Based on What? Using a RACK Analysis to Determine if Your Data-Driven Instruction is Using the Right Evidence

RACK Analysis

The concept of data-driven instruction is relatively non-controversial. The idea of using data on student academic performance to guide instructional decisions is a bed-rock principle of modern education. But you make a significant decision when you decide how you interpret data and how you will teach students based on your interpretation. Data-driven instruction is not all that non-controversial when you RACK it up. 


The RACK Process

RACK stands for Restoring the Harm of Explicit Bias. The RACK process recognizes that our good intentions are not good enough when our actual actions cause harm. I need to name that explicit bias does not necessarily refer to bias based on race, ethnicity, sexual orientation, gender identity, or immigration status. 

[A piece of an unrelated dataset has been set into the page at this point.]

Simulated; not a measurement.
{"formula": "MgMn2F6", "space_group": "P4_2/mnm", "property": "dielectric response", "method": {"name": "r²SCAN+U (U = 1.7 eV on Mn) finite displacements for the vibrations and the Born charges, by forces and Berry phases, and HSE06 perturbation theory for the electronic permittivity, at 0 K, in its magnetic order", "program": "dft", "known_error": "In our tests of this method on magnetic insulators in which HSE06 gave a value, most of them with a U, the electronic permittivity was typically 5% from the measured one (12 crystals, whose mean errors reached 10%), and the static one typically 7% (15, many measured at room temperature, whose mean errors reached 21%)."}, "notes": ["Perturbation theory here doesn't take r²SCAN with spin, so the electronic permittivity is HSE06's, on the same structure.", "The indices and the reflectance, at normal incidence, hold well below the gap and above the vibrations, and the polarisability is by Clausius and Mossotti's relation. A single permittivity is a mean over directions, and the single index and the reflectance follow from the mean electronic permittivity. The principal indices are listed lowest first, and the birefringence is their spread.", "Tensors have x along a and y in the plane of a and b, and a Born tensor is that of the atom at its site's listed position, with a row for each direction of the field. An element's sites are numbered in the structure's order.", "The listed frequencies are harmonic, at Γ and transverse, with each degenerate set given once. Stability away from Γ wasn't calculated.", "The remaining notes are on the crystal's structure and ground state.", "In our tests on five chlorides and bromides, the gap in r²SCAN with a U was up to 1.5 eV too narrow. We have tested no fluoride, whose gap may be several eV too narrow.", "r²SCAN+U can choose the wrong magnetic order, or give one to a crystal that really has none."], "structure": {"cell": {"a": 4.803, "c": 9.665}, "sites": [["Mg", "2a", 0, 0, 0], ["Mn", "4e", 0, 0, 0.3338], ["F", "4f", 0.2934, 0.2934, 0], ["F", "8j", 0.3091, 0.3091, 0.3423]], "relaxed_in": "r²SCAN+U (U = 1.7 eV on Mn)", "starting_structure": "a guess, made by putting other elements into another crystal's structure, and relaxing or resizing it with learned potentials"}, "values": {"static_permittivity": 6.54, "electronic_permittivity": 2.16, "ionic_permittivity": 4.38, "refractive_index": 1.47, "principal_refractive_indices": [1.46, 1.46, 1.485], "birefringence": 0.025, "reflectance_below_the_gap": 0.036, "electronic_polarisability_Å3_per_formula_unit": 7.4, "static_permittivity_tensor": [[6.85, 0, 0], [0, 6.85, 0], [0, 0, 5.92]], "electronic_permittivity_tensor": [[2.13, 0, 0], [0, 2.13, 0], [0, 0, 2.21]], "born_charges_e": [{"site": "Mg", "mean": 2.08, "tensor": [[2.05, 0.09, 0], [0.09, 2.05, 0], [0, 0, 2.16]]}, {"site": "Mn", "mean": 2.3, "tensor": [[2.22, 0.14, 0], [0.14, 2.22, 0], [0, 0, 2.46]]}, {"site": "F1", "mean": -1.11, "tensor": [[-1.03, -0.3, 0], [-0.3, -1.03, 0], [0, 0, -1.28]]}, {"site": "F2", "mean": -1.12, "tensor": [[-1.11, -0.37, 0.08], [-0.37, -1.11, 0.08], [0.07, 0.07, -1.13]]}], "infrared_active_frequencies_cm-1": [109, 158, 184, 280, 282, 316, 321, 336, 397, 404, 412, 474], "permittivity_that_each_adds": [0.0, 1.2, 0.84, 0.06, 0.8, 0.18, 0.01, 0.16, 0.26, 0.43, 0.43, 0.02], "other_optical_frequencies_cm-1": [60, 89, 111, 135, 139, 149, 194, 203, 206, 228, 242, 245, 248, 257, 303, 343, 354, 356, 360, 361, 387, 456, 459, 492, 527], "highest_polar_longitudinal_frequency_cm-1": 546}, "ground_state": {"method": "r²SCAN+U", "program": "dft", "energy_above_hull_meV_per_atom": 6, "magnetic_order": "antiferromagnetic"}, "notes_on_the_results": {"notes": ["Of the 4.38 that the ions add to the mean permittivity, 1.20 comes from the vibration at 158 cm⁻¹ (kinetic energy 64% F and 35% Mn), 0.84 from that at 184 cm⁻¹ (79% F and 17% Mn) and 0.80 from that at 282 cm⁻¹ (55% Mn and 41% F). The polar vibrations' mean frequency, weighted by what each adds and taken over inverse squares, is 216 cm⁻¹.", "The lowest optical vibration's kinetic energy is 100% F, and the highest one's 52% Mg and 42% F.", "The structure's symmetry forbids piezoelectricity.", "For comparison, the crystal was relaxed again and calculated wholly in PBEsol, with a U of 3.9 eV on Mn. Its volume there is 0.8% larger. Its gap on the k-mesh is then 3.86 eV. That gives a mean electronic permittivity of 2.33 and a static one of 7.01, with the lowest vibration at 62 cm⁻¹. That relaxation, and any run in PBEsol with phonons or Berry phases, count in this record's times, but not in its values."]}, "run_times": {"this_property": ["r²SCAN+U finite-difference Γ-point phonons with their ground state (18 atoms, 75 k-points, spin-polarised): 5.5 min on 16 vCPUs (Intel Xeon).", "r²SCAN+U single point with Berry-phase polarisation, 6 runs (18 atoms, 75 k-points, spin-polarised): 30 to 50 s each on 4 vCPUs (Intel Xeon), summing to 4.4 min.", "r²SCAN+U single point with Berry-phase polarisation, 7 runs (18 atoms, 75 k-points, spin-polarised): 6 to 30 s each on 16 vCPUs, summing to 2.4 min.", "HSE06 single point (18 atoms, 18 k-points, spin-polarised): 10 s on 16 vCPUs (AMD EPYC).", "HSE06 DFPT permittivity and Born charges with their ground state (18 atoms, 18 k-points, further k-points of its own for the field's response, spin-polarised): 6.9 min on 16 vCPUs (Intel Xeon).", "PBEsol+U single point, 2 runs (18 atoms, spin-polarised): 13 s (75 k-points) and 22 s (192 k-points) on 4 vCPUs (AMD EPYC).", "PBEsol+U relaxation (18 atoms, 75 k-points, spin-polarised, 4 steps): 11 s on 16 vCPUs (AMD EPYC).", "PBEsol+U single point with band energies, 3 runs (18 atoms, 192 k-points, spin-polarised): from 10 s (bands at 20 k-points) to 19 s (bands at 66 k-points) on 16 vCPUs (AMD EPYC), summing to 40 s.", "PBEsol+U DFPT Γ-point phonons, permittivity and Born charges with their ground state (18 atoms, 75 k-points, further k-points of its own for the field's response, spin-polarised): 2.2 min on 16 vCPUs (Intel Xeon).", "Together these used 5.2 vCPU-hours."]}}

We can cause harm to students when we are explicitly biased towards students who share the interests we loved as children and against students who shared interests we hated. Try teaching a child with personality traits and behaviors that remind you of a child who bullied you growing up. Think about the explicit bias of teachers who struggle to name their own children because certain names bring to mind students who they would never want to conjure up when saying their own child’s name. 


The RACK Framework involves 4 simple steps that require a fair amount of honest evaluation of the biases that exist within you and in your environment. 


Step 1: Reflect

  • Reflect honestly on your explicit bias without judgment and with a clear understanding that in some way, in some form, your explicit bias is doing harm to students.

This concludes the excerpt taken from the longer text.